I assume your reference to "the flip side" points to those who support continued strong collective rights administration. Next I assume (from previous comment) that by "shut out dissenting voices" you may be thinking of the Copyright Board of Canada's process on hearing evidence when setting a tariff rate. If my assumptions are correct I must ask: Do you seriously think the Copyright Board is being kept in the dark regarding divergent views on the value of those tariffs? Do you think extending hearings to accommodate everyone with an opinion is a good use of available resources? Or perhaps you are one who thinks that unique Canadian institution is not valuable in the first place. Inquiring minds need to know....

John said...

Unsurprisingly, I agree with Sandy.

I don't really understand all the drama around Access Copyright's request to limit the interventions in the tariff dispute. It is in the interest of that collective to have the tariff decided as soon as possible, and since this is an industrial negotiation/dispute between a copyright collective and the educational institutions who are signatories to previous licenses, it seems perfectly appropriate -- and fair -- to limit the interventions to those parties.

I doubt very much there is anything more individuals and extraneous groups can add to that debate that would not already be covered in detail by education's official spokes-group. I happened to write a letter of support, and would be happy to just have Access Copyright represent my interests there. I certainly feel no need to show up and reiterate my points; but for some reason all the complainers must be heard.

Frankly, I see the "complain to the Copyright Board today!" campaign - expertly run by Michael Geist and Howard Knopf - on this tariff dispute to be just more of the exact same playground bullying I discussed in my posting.

There is ongoing confusion on the free culture side between the concepts of representative democracy and mob rule. The repeated tactic is Get as many people to shout as loudly as they can as often as they can, and maybe the other side's point won't be heard. It's despicable.

Crockett said...

Despicable? I'm afraid your faith in traditional power brokers is a little old school. I'm sure the protesters in Egypt would have a thing or two to say on that.

Now, I'm not really comparing the copyright board, a content collective nor a league of university administrators to a corrupt dictator, but the reality that is emerging today is one of more public participation, or at least awareness, in decisions that effect their lives.
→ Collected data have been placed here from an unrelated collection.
In 9.249 1.012 14.721
O 9.479 3.824 14.856
Al 0.688 6.916 14.914
O 7.46 5.503 15.04
O 5.66 7.585 15.106
O 3.052 9.204 15.118
O 4.034 5.634 15.306
Al 3.71 7.485 15.31
O 5.252 1.402 15.411
Al 5.754 5.32 15.632
Al 6.187 10.899 15.623
O 10.127 7.135 15.688
Al 1.799 10.328 15.678
O 2.95 3.272 15.875
Al 2.348 4.962 15.934
Al 9.679 8.916 15.957
O 2.023 6.945 16.074
O 7.832 0.185 16.227
Al 1.275 2.383 16.18
Al 8.525 6.399 16.165
O 8.066 8.191 16.284
O 2.129 0.868 16.362
O 10.387 1.713 16.418
O 0.298 9.584 16.421
Al 4.448 2.623 16.496
O 0.536 4.048 16.562
Al 9.745 3.425 16.732
O 5.5 9.741 16.738
O 5.632 3.952 16.832
Al 6.353 8.094 16.831
O 8.849 4.991 17.248
O 7.982 2.689 17.252
O 6.64 6.285 17.29
O 4.089 7.645 17.277
Al 7.183 4.201 17.648
O 2.515 5.105 17.749
Al 4.129 9.33 17.725
Al 7.927 1.035 17.774
O 2.587 10.026 17.752
O 4.173 1.755 18
Al 2.576 6.834 17.983
Al 0.805 9.487 18.144
Al 2.511 0.891 18.242
O 1.418 2.369 18.207
Al 1.097 4.204 18.432
O 10.121 3.3 18.628
O 1.246 7.848 18.572
O 6.741 8.445 18.635
O 6.47 0.497 18.666
O 10.08 9.002 18.733
Al 10.787 1.67 18.914
O 0.058 5.6 18.899
O 0.791 0.07 18.989
O 9.188 0.626 18.97
Al 7.168 6.718 19.046
Al 9.401 4.904 19.212
O 8.88 6.696 19.231
Al 10.595 7.295 19.231
O 7.312 4.684 19.351
Al 5.018 1.399 19.54
O 4.613 9.331 19.497
Al 6.383 9.97 19.603
O 3.343 6.652 19.712
Al 9.297 10.073 19.879
O 3.325 0.674 20.007
O 1.844 4.159 20.252
O 5.951 6.489 20.347
Al 4.639 7.643 20.272
O 5.881 2.751 20.445
O 0.388 1.786 20.645
Al 0.913 0.053 20.845
Al 6.082 4.64 20.77
O 7.744 9.642 20.763
Al 2.878 5.43 20.888
O 5.676 0.211 20.959
O 9.682 4.686 20.977
O 10.827 7.376 21.002
O 2.008 9.546 20.95
Al 3.75 10.223 21.061
O 10.31 10.321 21.256
Al 1.315 2.985 21.451
O 4.329 4.58 21.586
Al 6.659 1.708 21.717
Al 1.274 8.104 21.72
O 4.249 8.52 21.739
Al 0.01 5.689 21.772
O 1.835 6.388 21.969
O 8.247 2.44 22.176
O 7.098 4.86 22.3
Al 8.785 4.2 22.405
O 2.687 2.397 22.468
O 1.039 0.271 22.643
O 0.557 4.053 22.603
Al 7.555 9.695 22.552
O 3.879 10.882 22.836
Al 4.133 3.321 22.855
Al 10.554 10.248 23.046
O 7.246 0.365 23.054
O 5.52 2.173 23.063
O 9.881 5.896 23.171
O 9.05 9.111 23.233
Al 2.487 0.831 23.334
O 0.617 8.715 23.287
Al 4.356 8.131 23.433
Al 5.446 0.239 23.612
O 5.081 6.597 23.561
Al 6.572 5.805 23.713
O 5.956 9.283 23.692
Al 8.618 1.714 23.809
Al 9.412 7.434 23.84
O 9.306 3.566 24.142
O 9.98 0.617 24.209
O 7.685 7.128 24.172
Al 0.084 4.071 24.285
O 4.125 3.523 24.612
O 3.035 8.367 24.579
O 2.18 0.69 25.008
Al 1.173 8.472 24.983
Al 5.729 2.74 25.113
O 6.685 4.662 25.096
Al 6.734 8.308 25.091
O 7.495 2.07 25.177
O 1.053 5.252 25.165
O 5.258 0.856 25.268
O 0.565 2.7 25.315
O 10.331 7.695 25.324
Al 0.457 0.869 25.494

O 9.851 4.071 15.718
O 7.03 6.771 15.813
H 0.847 5.806 16.18
O 3.058 3.326 16.433
O 8.176 2.187 16.555
O 11.196 10.241 16.598
H 5.364 -0.092 16.69
O 5.078 5.411 16.746
O 2.477 8.63 16.72
O 8.897 8.11 16.976
Si 1.278 9.352 17.57
O 6.48 3.586 17.909
Si 7.852 2.735 18.043
Si 2.584 3.378 17.979
O 10.015 5.918 17.991
O 1.061 3.978 18.087
Si 5.297 4.661 18.152
Si 9.772 7.508 18.214
O 11.213 8.243 18.259
O 9.222 3.48 18.54
O 2.663 1.893 18.589
O 3.818 4.202 18.669
Si 10.498 4.507 18.652
O 1.968 10.251 18.725
O 7.42 1.537 19.011
O 5.917 5.599 19.319
Si 2.063 0.756 19.551
O 8.986 7.739 19.642
O 11.447 1.264 19.917
O 6.638 10.102 20.005
O 10.744 4.782 20.219
Si 7.513 0.569 20.287
O 9.109 0.267 20.451
Si 6.375 5.228 20.83
O 2.932 0.593 20.899
Si 10.372 1.036 21.076
O 7.831 4.59 21.089
Si 9.203 8.021 21.23
Hf 5.993 8.828 21.343
O 5.299 4.176 21.474
O 6.364 6.702 21.529
O 10.399 8.975 21.544
O 7.075 1.231 21.684
O 3.271 5.768 21.706
Zr 9.733 4.49 21.832
O 10.024 2.427 21.905
O 4.14 8.253 21.933
O 9.348 6.629 22.107
O 7.869 8.616 22.056
O 2.865 3.153 22.197
Si 3.904 4.374 22.234
O 1.546 7.681 22.193
O 11.008 0.292 22.373
Si 3.019 7.19 22.416
O 5.392 10.302 22.61
Hf 3.157 1.054 22.809
Zr 0.68 9.234 23.143
O 11.312 4.809 23.172
O 2.57 9.982 23.311
Zr 7.596 6.663 23.369
Hf 6.584 0.87 23.576
O 4.902 1.964 23.615
O 1.596 1.823 23.763
O 3.849 4.602 23.894
O 6.468 5.033 23.852
Hf 10.435 1.558 23.98
O 8.415 1.985 24.034
O 8.867 4.887 23.964
O 3.343 7.205 24.09
O 5.878 7.633 24.09
Hf 1.854 3.833 24.209
Zr 4.431 9.213 24.166
O 11.48 7.841 24.72
Zr 10.439 6.03 24.784
O 8.736 7.477 24.839
O 10.625 10.643 24.793
O 6.253 10.163 24.924
Hf 5.04 5.943 25.025
O 3.717 0.337 25.105
Zr 7.521 3.631 25.062
O 10.994 3.089 25.296
O 1.402 5.48 25.508
O 6.585 1.691 25.585
Zr 4.544 2.224 25.785
O 2.701 3.024 25.951
O 5.593 4.042 25.971
Hf 2.152 7.324 26.064
O 3.711 8.769 26.086
O 6.714 6.283 26.358
O 3.774 6.05 26.564
O 8.626 9.756 26.587
O 9.791 6 26.664
Zr 6.823 -0.245 26.81
Hf 8.306 7.592 26.842
Hf 10.529 10.448 26.84
O 1.46 0.793 26.916
O 1.267 9.127 26.928
O 8.002 3.754 26.967
Zr 3.024 10.479 26.965
O 9.934 1.478 27.108
Hf 0.924 2.732 27.201
O 4.718 0.881 27.401
O 6.518 8.794 27.621
Zr 6.498 4.931 27.941
O 1.886 6.872 28.103
O 9.957 7.927 28.109
O 7.291 1.139 28.244
O 10.394 3.929 28.264
O 2.241 3.761 28.389
Hf 8.881 2.513 28.458
O 4.902 3.648 28.479
Zr 3.353 5.473 28.555
O 8.023 6.181 28.608
Hf 9.955 5.866 28.827
O 5.211 6.401 28.919
O 10.605 10.341 28.934
O 2.771 9.705 28.95
Zr 11.71 8.519 29.055
Zr 5.611 1.882 29.266
O 0.905 1.869 29.427
O 7.293 3.473 29.47
Hf 5.778 8.328 29.459
O 5.413 10.465 29.713
O 3.729 1.497 29.956
O 11.072 6.932 30.203
Hf 2.349 2.953 30.279
O 9.25 1.884 30.353
O 2.91 5.089 30.451
O 7.384 8.201 30.456
Hf 3.611 10.358 30.59
Zr 10.882 0.493 30.669
O 9.542 4.685 30.802
O 4.416 8.468 30.967
O 0.905 9.366 30.977
O 5.834 2.522 31.321
Zr 7.913 3.259 31.486
O 1.972 0.868 31.681
O 1.039 3.686 31.718
Si 10.571 4.513 32.026
Si 7.711 8.42 32.022
O 3.485 3.359 32.158
O 7.078 4.971 32.153
Hf 11.164 7.867 32.224
O 2.396 7.217 32.334
O 9.173 7.865 32.292
O 9.877 0.125 32.391
O 7.463 9.972 32.381
Si 4.829 2.602 32.601
Zr 2.51 5.18 32.555
O 7.785 1.719 32.725
O 11.22 5.818 32.71
O 3.219 9.844 32.769
O 6.504 7.618 32.855
Si 8.396 0.26 33.017
O 4.281 1.116 32.988
O 4.737 5.96 33.047
Hf 4.062 7.961 33.03
Si 2.763 0.482 33.072
O 9.755 3.605 33.138
Si 6.384 5.965 33.187
O 5.443 3.335 33.923
O 11.212 8.729 34.008
O 1.939 0.787 34.394
O 2.432 5.229 34.518
O 8.235 0.076 34.638
O 7.2 5.853 34.596
Si 9.986 3.452 34.797
O 3.414 7.65 34.892
O 11.511 2.893 35.135
O 8.791 2.524 35.328
O 9.271 7.485 35.322
O 3.486 2.568 35.401
O 9.649 4.927 35.356
Si 10.764 8.163 35.443
Si 1.961 1.971 35.514
Si 5.112 2.829 35.453
Si 2.449 6.491 35.531
Si 7.807 1.265 35.645
O 6.197 1.603 35.619
Si 8.502 6.077 35.554
O 11.831 7.011 35.834
O 5.439 3.855 36.681
O 10.815 9.263 36.669
O 1.877 1.293 36.986
O 2.899 5.923 36.986
O 8.169 0.81 37.142
O 7.89 6.016 37.059
H 5.884 9.638 37.223
H 10.788 3.675 37.287
O 4.162 7.915 37.94

A periodic cell (H5Hf17O130Si122Zr16, charge +1), relaxed in r2SCAN:
290
Lattice="10.8885 0 0 0 10.8885 0 1.0861 -0.355 38.0228" pbc="T T T"
O 2.847 2.751 0.159
O 8.319 8.135 0.216
Si 9.459 9.294 0.244
Si 4.022 3.882 0.269
Si 1.581 1.753 0.401
Si 2.006 7.066 0.356
Si 4.105 9.411 0.394
Si 7.198 6.991 0.482
Si 7.506 1.825 0.552
Si 9.179 3.606 0.589
Si 0.248 8.174 1.527
Si 2.823 0.069 1.598
Si 5.671 2.816 1.643
Si 8.479 0.047 1.708
Si 3.017 5.484 1.72
Si 5.632 8.225 1.733
Si 0.093 2.789 1.848
Si 8.301 5.405 1.794
Si 4.273 1.398 2.943
Si 9.791 6.814 2.967
Si 1.529 9.554 2.99
Si 7.037 9.596 3.036
Si 1.556 4.173 3.064
Si 4.339 6.829 3.111
Si 9.777 1.32 3.188
Si 6.918 4.132 3.16
Si 5.634 0.07 4.367
Si 2.934 2.745 4.361
Si 8.341 2.734 4.449
Si 0.193 5.505 4.431
Si 2.911 8.213 4.388
Si 8.416 8.181 4.351
Si 0.253 -0.029 4.492
Si 5.628 5.504 4.541
Si 4.276 9.606 5.741
Si 1.594 1.404 5.78
Si 6.967 1.402 5.79
Si 4.224 4.105 5.788
Si 9.711 4.125 5.785
Si 1.532 6.876 5.764
Si 7.053 6.885 5.787
Si 9.723 9.527 5.786
Si 8.355 0.025 7.118
Si 0.203 2.752 7.139
Si 2.828 5.468 7.106
Si 5.686 8.299 7.103
Si 2.943 0.055 7.161
Si 5.627 2.778 7.164
Si 8.356 5.477 7.19
Si 11.073 8.186 7.164
H 5.474 5.667 7.457
Si 4.519 6.61 8.277
Si 9.75 1.341 8.476
Si 4.322 1.393 8.531
Si 1.551 4.116 8.515
Si 7.024 4.07 8.55
Si 9.745 6.816 8.542
Si 1.617 9.501 8.479
Si 7.043 9.575 8.527
Si 11.095 -0.047 9.845
Si 2.999 8.146 9.844
Si 5.703 0.044 9.891
Si 8.388 2.675 9.883
Si 2.967 2.793 9.858
Si 11.095 5.448 9.904
Si 8.374 8.178 9.898
Si 5.704 5.402 9.984
Si 1.582 1.37 11.083
Si 9.701 4.078 11.221
Si 1.621 6.813 11.209
Si 4.383 9.503 11.187
Si 7.045 1.353 11.317
Si 4.32 4.087 11.333
Si 7.016 6.826 11.279
Si 9.725 9.53 11.281
Si 2.97 0.059 12.418
Si 11.083 2.651 12.468
Si 8.36 5.44 12.627
Si 2.969 5.514 12.644
Si 11.134 8.168 12.598
Si 8.345 -0.048 12.731
Si 5.7 2.712 12.707
Si 5.699 8.192 12.678
Si 1.546 4.036 13.747
Si 1.687 9.589 13.773
Si 4.293 1.279 13.948
Si 9.803 1.316 13.951
Si 9.761 6.803 13.957
Si 7.026 4.106 14.077
Si 4.265 6.92 14.072
Si 7.022 9.483 14.201
Si 2.643 2.507 15.098
Si 10.961 5.174 15.12
Si 0.573 0.172 15.205
Si 8.748 2.951 15.244
Si 3.295 8.767 15.27
Si 5.114 10.398 15.292
Si 5.859 5.765 15.354
Si 8.265 7.839 15.494
O 1.577 1.386 15.627
O 9.864 4.074 15.707
O 7.085 6.754 15.779
H 0.87 5.806 16.191
O 3.087 3.31 16.431
O 8.204 2.171 16.565
O 11.221 10.232 16.594
H 5.38 -0.036 16.686
O 5.096 5.44 16.75
O 2.502 8.64 16.722
O 8.936 8.102 16.967
Si 1.301 9.353 17.586
O 6.51 3.607 17.86
Si 2.606 3.373 17.984
O 10.042 5.912 17.983
Si 7.867 2.741 18.052
O 1.083 3.978 18.075
Si 5.323 4.668 18.151
Si 9.798 7.499 18.223
O 11.239 8.235 18.256
O 9.244 3.48 18.529
O 2.68 1.889 18.588
O 3.844 4.201 18.656
Si 10.522 4.504 18.662
O 1.986 10.258 18.729
O 7.402 1.563 19.024
O 5.943 5.595 19.317
Si 2.079 0.762 19.567
O 9.001 7.738 19.635
O 0.575 1.269 19.921
O 6.643 10.111 20.002
O 10.765 4.781 20.222
Si 7.518 0.576 20.292
O 9.119 0.286 20.422
Si 6.39 5.234 20.838
O 2.95 0.596 20.907
Si 10.377 1.044 21.074
O 7.845 4.591 21.084
Si 9.214 8.028 21.228
Hf 6 8.841 21.351
O 5.308 4.184 21.472
O 6.377 6.712 21.524
O 10.414 8.981 21.524
O 7.092 1.229 21.694
O 3.28 5.772 21.702
Zr 9.744 4.497 21.842
O 10.03 2.436 21.899
O 4.147 8.259 21.923
O 7.882 8.628 22.05
O 9.356 6.636 22.102
O 2.878 3.156 22.198
Si 3.913 4.38 22.236
O 1.554 7.686 22.187
O 10.998 0.294 22.372
Si 3.027 7.195 22.413
O 5.394 10.314 22.615
Hf 3.17 1.06 22.824
Zr 0.686 9.237 23.139
O 11.322 4.817 23.173
O 2.572 9.986 23.311
Zr 7.604 6.675 23.372
Hf 6.591 0.876 23.589
O 4.913 1.976 23.623
O 1.598 1.829 23.759
O 6.477 5.045 23.849
O 3.855 4.611 23.894
Hf 10.438 1.561 23.983
O 8.419 1.994 24.036
O 8.875 4.894 23.959
O 3.35 7.214 24.086
O 5.885 7.644 24.083
Hf 1.862 3.839 24.212
Zr 4.433 9.22 24.169
O 11.486 7.843 24.715
Zr 10.445 6.034 24.79
O 8.744 7.483 24.841
O 10.629 10.647 24.793
O 6.254 10.169 24.929
Hf 5.046 5.952 25.023
O 3.718 0.347 25.101
Zr 7.526 3.639 25.063
O 10.997 3.097 25.295
O 1.408 5.485 25.511
O 6.592 1.697 25.593
Zr 4.551 2.234 25.797
O 2.705 3.028 25.951
O 5.598 4.051 25.965
Hf 2.156 7.33 26.064
O 3.713 8.777 26.086
O 6.717 6.288 26.357
O 3.779 6.057 26.564
O 8.628 9.758 26.589
O 9.792 6.002 26.667
Zr 6.824 -0.244 26.817
Hf 8.307 7.597 26.845
Hf 10.53 10.453 26.839
O 1.459 0.799 26.917
O 1.267 9.131 26.927
O 8.003 3.759 26.97
Zr 3.023 10.485 26.964
O 9.933 1.484 27.107
Hf 0.921 2.737 27.199
O 4.719 0.88 27.404
O 6.52 8.794 27.626
Zr 6.496 4.934 27.939
O 1.886 6.875 28.103
O 9.957 7.928 28.113
O 7.291 1.138 28.25
O 10.393 3.931 28.269
O 2.24 3.761 28.391
Hf 8.879 2.515 28.46
O 4.901 3.641 28.465
Zr 3.349 5.474 28.551
O 8.021 6.183 28.61
Hf 9.952 5.868 28.829
O 5.208 6.399 28.922
O 2.768 9.708 28.949
O 10.603 10.343 28.934
Zr 11.709 8.521 29.054
Zr 5.609 1.882 29.266
O 0.898 1.871 29.431
O 7.287 3.474 29.473
Hf 5.773 8.328 29.46
O 5.408 10.463 29.715
O 3.726 1.499 29.96
O 11.068 6.936 30.208
Hf 2.343 2.953 30.279
O 9.243 1.886 30.358
O 2.907 5.091 30.451
O 7.378 8.201 30.46
Hf 3.606 10.359 30.589
Zr 10.875 0.494 30.669
O 9.533 4.686 30.807
O 4.41 8.468 30.973
O 0.902 9.37 30.978
O 5.828 2.522 31.326
Zr 7.906 3.258 31.485
O 1.967 0.871 31.684
O 1.033 3.691 31.72
Si 10.564 4.517 32.029
Si 7.702 8.423 32.025
O 3.477 3.362 32.161
O 7.07 4.97 32.157
Hf 11.154 7.869 32.218
O 2.386 7.222 32.339
O 9.163 7.868 32.301
O 9.871 0.124 32.394
O 7.452 9.974 32.386
Zr 2.502 5.185 32.546
Si 4.82 2.605 32.602
O 7.78 1.724 32.737
O 11.21 5.822 32.714
O 3.214 9.848 32.776
O 6.494 7.62 32.858
Si 8.389 0.262 33.017
O 4.272 1.124 33.005
O 4.724 5.962 33.047
Hf 4.053 7.965 33.028
Si 2.756 0.485 33.073
O 9.75 3.607 33.144
Si 6.371 5.967 33.183
O 5.429 3.342 33.93
O 11.202 8.729 34.013
O 1.927 0.791 34.395
O 2.416 5.223 34.517
O 8.229 0.075 34.642
O 7.183 5.853 34.597
Si 9.973 3.454 34.797
O 3.405 7.645 34.9
O 11.497 2.897 35.151
O 8.784 2.526 35.344
O 9.256 7.485 35.336
O 3.473 2.567 35.425
O 9.634 4.926 35.367
Si 10.753 8.159 35.439
Si 1.946 1.973 35.511
Si 5.099 2.827 35.452
Si 8.485 6.077 35.548
Si 2.434 6.486 35.523
Si 7.795 1.266 35.639
O 6.185 1.605 35.624
O 11.82 7.013 35.847
O 5.421 3.842 36.696
O 10.793 9.257 36.677
O 1.853 1.292 36.987
O 2.872 5.91 36.987
O 8.142 0.809 37.146
O 7.867 6.016 37.057
H 5.838 9.63 37.209
H 10.761 3.692 37.294
O 4.121 7.906 37.958
O 1.707 3.277 11.662
In 2.018 9.687 11.826
In 6.352 4.619 12.01
In 4.335 7.101 11.972
Ga 6.879 9.415 12.176
O 11.646 10.318 12.209
In 9.768 11.056 12.181
In 10.847 3.722 12.276
O 4.479 3.621 12.44
In 9.056 7.179 12.354
In 7.755 1.758 12.523
In 12.271 8.392 12.492
O 0.823 12.852 12.498
O 5.869 0.743 12.555
O 3.355 11.12 12.592
Zn 4.14 1.746 12.736
In 1.105 5.079 12.747
Zn 0.681 1.873 12.821
O 10.943 12.751 12.953

A periodic cell (Ga12HIn48O102Zn12, charge +1), relaxed in r2SCAN:
175
Lattice="13.0452 0 0 0 13.0452 0 0 0 13.0452" pbc="T T T"
O 3.263 8.429 0.177
O 9.631 2.42 0.319
O 9.915 5.45 0.301
Ga 2.571 12.717 0.323
O 5.379 6.004 0.422
O 0.797 9.844 0.394
O 7.618 8.036 0.523
O 7.047 3.451 0.57
O 12.39 4.299 0.561
O 0.372 6.886 0.645
O 8.587 11.105 0.649
In 12.765 11.666 0.637
O 6.064 9.995 0.728
In 6.6 12.12 0.723
O 2.595 1.437 0.892
O 10.951 8.287 1.001
Zn 10.64 0.918 1.206
In 4.119 10.128 1.301
O 12.612 1.608 1.41
In 4.365 4.393 1.423
O 2.288 4.464 1.389
In 11.519 6.206 1.546
In 8.796 4.124 1.571
O 7.508 0.785 1.673
O 4.594 12.209 1.677
Zn 6.494 6.833 1.839
In 1.698 8.053 1.864
O 1.562 12.144 1.899
In 7.991 9.617 1.979
Ga 12.381 3.332 2.197
Ga 6.473 2.077 2.531
O 11.957 11.136 2.485
O 4.768 2.711 2.591
O 10.619 3.669 2.624
In 1.417 1.086 2.683
O 7.964 5.738 2.66
O 2.976 9.51 2.873
O 12.887 5.266 2.997
In 11.361 9.091 2.988
O 10.126 0.651 3.059
Ga 1.662 4.854 3.101
O 5.305 5.469 3.146
O 2.472 6.592 3.098
Zn 0.98 10.713 3.093
O 6.889 8.248 3.216
O 7.019 11.22 3.179
O 7.738 3.246 3.328
O 0.354 8.826 3.319
O 0.746 2.952 3.422
O 10.777 6.939 3.398
O 9.351 9.28 3.572
In 4.594 12.683 3.634
In 8.233 12.891 3.673
O 6.196 0.863 4.03
Ga 6.76 4.731 4.108
In 8.748 7.116 4.059
In 11.395 12.31 4.189
O 0.146 0.284 4.261
O 3.01 0.857 4.29
In 9.745 2.808 4.291
In 3.968 6.317 4.503
In 6.174 9.686 4.541
Zn 3.927 2.805 4.566
O 2.761 4.434 4.561
In 11.928 5.776 4.789
Ga 3.131 9.541 4.76
O 4.445 10.961 4.825
O 1.614 10.834 4.988
O 4.647 8.249 5.113
O 11.599 10.216 5.066
Zn 13.036 2.384 5.197
O 9.536 12.037 5.201
O 8.456 1.427 5.265
O 5.774 3.551 5.349
O 10.192 4.688 5.269
O 7.247 6.075 5.292
O 11.169 2.08 5.642
In 9.564 9.961 5.662
In 1.64 12.814 5.662
In 0.275 9.227 5.828
O 2.205 8.396 5.895
In 6.559 1.626 6.027
O 0.031 4.371 6.044
O 12.28 7.424 5.984
O 9.214 7.827 6.04
O 7.469 10.101 6.094
O 5.995 12.681 6.566
O 0.917 1.458 6.673
O 3.492 2.855 6.683
In 2.032 4.428 6.694
O 3.874 5.744 6.678
In 9.77 0.81 6.799
Zn 4.382 11.726 6.776
In 11.002 3.842 7.05
In 7.575 6.957 7.14
In 3.859 7.819 7.245
Ga 7.249 11.513 7.243
O 11.602 12.873 7.184
In 5.199 4.15 7.415
In 10.844 7.612 7.436
O 4.174 9.964 7.524
O 2.749 12.497 7.477
Zn 2.726 1.53 7.849
O 9.391 2.68 7.775
O 6.555 2.535 7.894
O 10.141 9.652 7.889
O 0.147 10.127 7.896
O 8.499 12.662 7.93
O 10.289 5.634 7.999
Ga 12.729 1.077 8.109
O 5.772 7.69 8.241
O 6.951 5.26 8.375
O 12.132 2.794 8.469
In 2.345 10.273 8.527
In 11.337 11.332 8.575
O 2.499 8.078 8.814
O 1.833 4.713 8.859
O 7.113 10.505 8.864
O 12.28 7.459 9.012
O 8.328 7.706 8.989
In 8.362 3.808 9.123
O 1.338 1.479 9.223
Zn 5.399 9.49 9.209
O 4.31 2.974 9.255
Ga 8.708 9.502 9.35
Ga 5.837 1.982 9.526
O 5.899 0.178 9.624
In 1.25 6.656 9.708
Zn 12.83 9.296 9.738
O 12.226 12.939 9.713
Ga 6.585 6.764 9.792
In 11.093 5.864 9.89
In 0.373 3.313 9.99
O 9.609 11.167 9.962
In 7.839 12.409 9.984
O 3.919 10.354 10.199
O 1.265 10.881 10.229
O 9.915 4.264 10.507
O 5.086 5.684 10.507
In 1.296 12.915 10.481
In 3.381 4.218 10.603
O 7.055 2.918 10.655
O 12.859 5.23 10.82
H 10.741 8.245 10.973
O 5.84 8.293 11.011
Zn 11.004 0.633 11.143
O 7.676 5.965 11.147
O 0.882 8.27 11.058
In 4.775 12.104 11.066
O 8.988 0.599 11.202
O 8.599 9.154 11.323
O 11.579 9.858 11.264
O 3.235 0.429 11.395
O 2.555 6.016 11.437
O 10.771 7.341 11.366
O 12.155 2.203 11.465
O 6.682 11.259 11.567
O 1.681 3.292 11.665
In 2.279 9.714 11.707
In 6.331 4.579 11.956
In 4.328 7.092 11.984
Ga 6.883 9.398 12.139
In 9.875 10.862 12.065
In 10.873 3.68 12.236
O 4.462 3.598 12.403
In 8.945 7.094 12.357
O 5.86 0.689 12.508
In 7.769 1.727 12.499
O 0.854 12.935 12.485
In 12.46 8.466 12.591
Zn 4.156 1.731 12.66
In 1.134 5.107 12.747
O 3.377 11.199 12.707
Zn 0.683 1.913 12.796
O 11.033 12.525 12.848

See the recent UBB confrontation for a timely example.

Now you may not like or agree with this trend, but never the less here it is, and it's only going to increase.

Call it despicable, vile, revolting .. whatever helps you sleep at night. But if governments, regulators and businesses do not adjust to this new reality then they will not continue to be relevant.

Access copyright was not necessarily wrong in their approach, just a little outdated.

Crockett said...

Let me just add that I do not think that increased public participation in sometimes complex issues is necessarily always going to be a good thing (though awareness can't hurt).

I am just pointing out the trend I see and likelihood of it being an increasing influencer.